In the IT department, as noted on Slide #13, under “New or Increased Required or Contractual 2018 Expenses”, $295,000 of the $325,000 increase is the County’s Microsoft License expense, which had previously been paid as a Capital expense, but needed to the moved into the Operating Budget.  This is not a new expense to the County, but needed to be moved into the Operational Budget this year, from Capital.  If you back out the $295,000, the increase in the core IT budget is only $30,000 or 1.3%.

A third noteworthy item is the $700,000 ($1.4 million for a full year) in retiring/servicing the bonds being issued by Stark County to finance purchase of a state-of-the-art radio system for law enforcement and emergency services uses.

The commissioners expect that the county will pay about $1.45 million in interest over the ten year life of the bond issuance.

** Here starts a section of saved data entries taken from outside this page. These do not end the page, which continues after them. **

Ba -2.944 -1.65 -8.869
O -1.119 0.73 -8.458
O -4.141 -4.318 -8.387
O -6.958 -9.354 -8.335
O -2.829 -6.459 -8.303
O -8.765 -6.568 -8.198
O -5.684 -1.36 -8.187
O -4.469 -9.326 -7.967
O -1.672 -4.225 -8.002
O -7.435 -4.456 -7.932
P -2.942 -5.04 -7.687
P -0.008 -0.027 -7.666
P -5.787 -10.079 -7.625
Ba -8.537 -8.455 -6.19
Ba -2.603 -8.456 -6.19
O -6.087 -6.901 -6.247
O -0.279 -6.771 -6.212
O -3.229 -5.113 -6.192
Ba -5.67 -3.332 -6.199
O -3.244 -1.642 -6.181
O -0.362 -0.038 -6.179
O -6.057 -10.104 -6.123
P -5.794 -6.83 -4.752
P -8.791 -11.825 -4.711
P -2.949 -1.717 -4.686
O -7.429 -12.451 -4.367
O -4.451 -7.527 -4.393
O -1.665 -2.509 -4.379
O -5.738 -5.365 -4.269
O -0.006 -5.274 -4.203
O -2.862 -10.452 -4.057
O -6.93 -7.562 -3.986
O -1.128 -7.51 -3.958
O -4.137 -2.458 -3.985
Ba -5.856 -10.16 -3.485
Ba -2.951 -5.128 -3.532
Ba -8.748 -5.138 -3.358
Ag -0.03 -3.612 -2.637
Ag -5.817 -3.354 -2.616
Ag -3.061 -8.377 -2.542
O -0.011 -1.878 -1.5
O -7.355 -4.182 -1.427
O -4.678 -9.177 -1.16
O -4.376 -4.6 -1.195
O -1.747 -4.132 -1.202
O -5.651 -11.723 -1.114
O -7.355 -9.638 -1.101
O -2.622 -6.686 -1.061
Ba -2.932 -1.7 -1.114
O -1.544 -9.518 -0.992
Ba -8.738 -12.099 -0.899
Ba -6.177 -6.664 -0.921
Te -2.935 -5.074 -0.019

O in place of one Te atom (Ag6Ba15O43P6Te2, charge -1, atomic moments summing to 2.8 μB), loosely relaxed in r2SCAN:
72
Lattice="0 -10.1524 0 -8.7922 -5.0762 0 0 3.3841 -12.3816" pbc="T T T"
Te -5.869 -6.773 -12.365
O -0.645 -6.766 -12.365
Ba -0.057 0.223 -11.488
Ba -6.108 -10.327 -11.407
O -1.47 -7.487 -11.397
O -4.378 -7.309 -11.26
Ba -2.886 -5.04 -11.275
O -3.188 -0.066 -11.345
O -7.053 -7.746 -11.197
O -6.104 -5.219 -11.246
O -4.222 -2.577 -11.239
O -1.528 -2.189 -11.217
O -7.294 -2.564 -10.955
O -0.12 -4.895 -10.903
Ag -3.079 -8.516 -9.825
Ag -5.826 -3.455 -9.784
Ag -0.021 -3.165 -9.755
Ba -8.781 -11.76 -9
Ba -5.839 -6.791 -8.863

Finally, there is a SCPR question on the matter of in excess of 2% of commissioner guidelines for employee pay increases.

Here is Nichols response:

·         Auditor – As noted above.  Merit Increase of 9.23% to Dennis Winner and 12.51% Promotional increase to Jessica Preston (replacing the retiring employee)
·         Prosecutor – Had requested ½ of an IT person (that had previously been shared with Family Court, plus 1 Juvenile Secretary.  Was provided $35,000 towards one of those requests, not both. – Employee to be determined by the Prosecutor
·         Sheriff – As noted in the presentation, was provided $341,000 for increases required by union agreements for all bargaining unit personnel
·         Common Pleas Court – General Division – $34,600 increase towards salary increases for the Intensive Supervision Probation Officers, per a salary study, to stabilize the workforce and in anticipation of increased workload related to the F5-TCAP changes.  8% Increases to ISP Officers
·         Family Court – Increase $23,000 for the ½ of the IT position previously shared with the Prosecutor.  This is not a salary increase to the employee, just a redistribution of the cost between departments.
·         Records Center – Increase for the full year expense of an employee hired mid-year in 2017.  Again, not a salary increase to the employee, just allocating a full year expense for someone hired mid-year in 2017.    
·         Facilities – Increase for Org Chart changes made in 2017, for the addition of an Assistant manager and changing 1 Maintenance (I) position to a Maintenance (II). .  Again, not a salary increase to any employee, just allocating the full year salary expense for the updated Org Chart positions.    

All-in-all, the SCPR agrees with the commissioners highly positive evaluation of the budgeting work done by Nichols and Luther.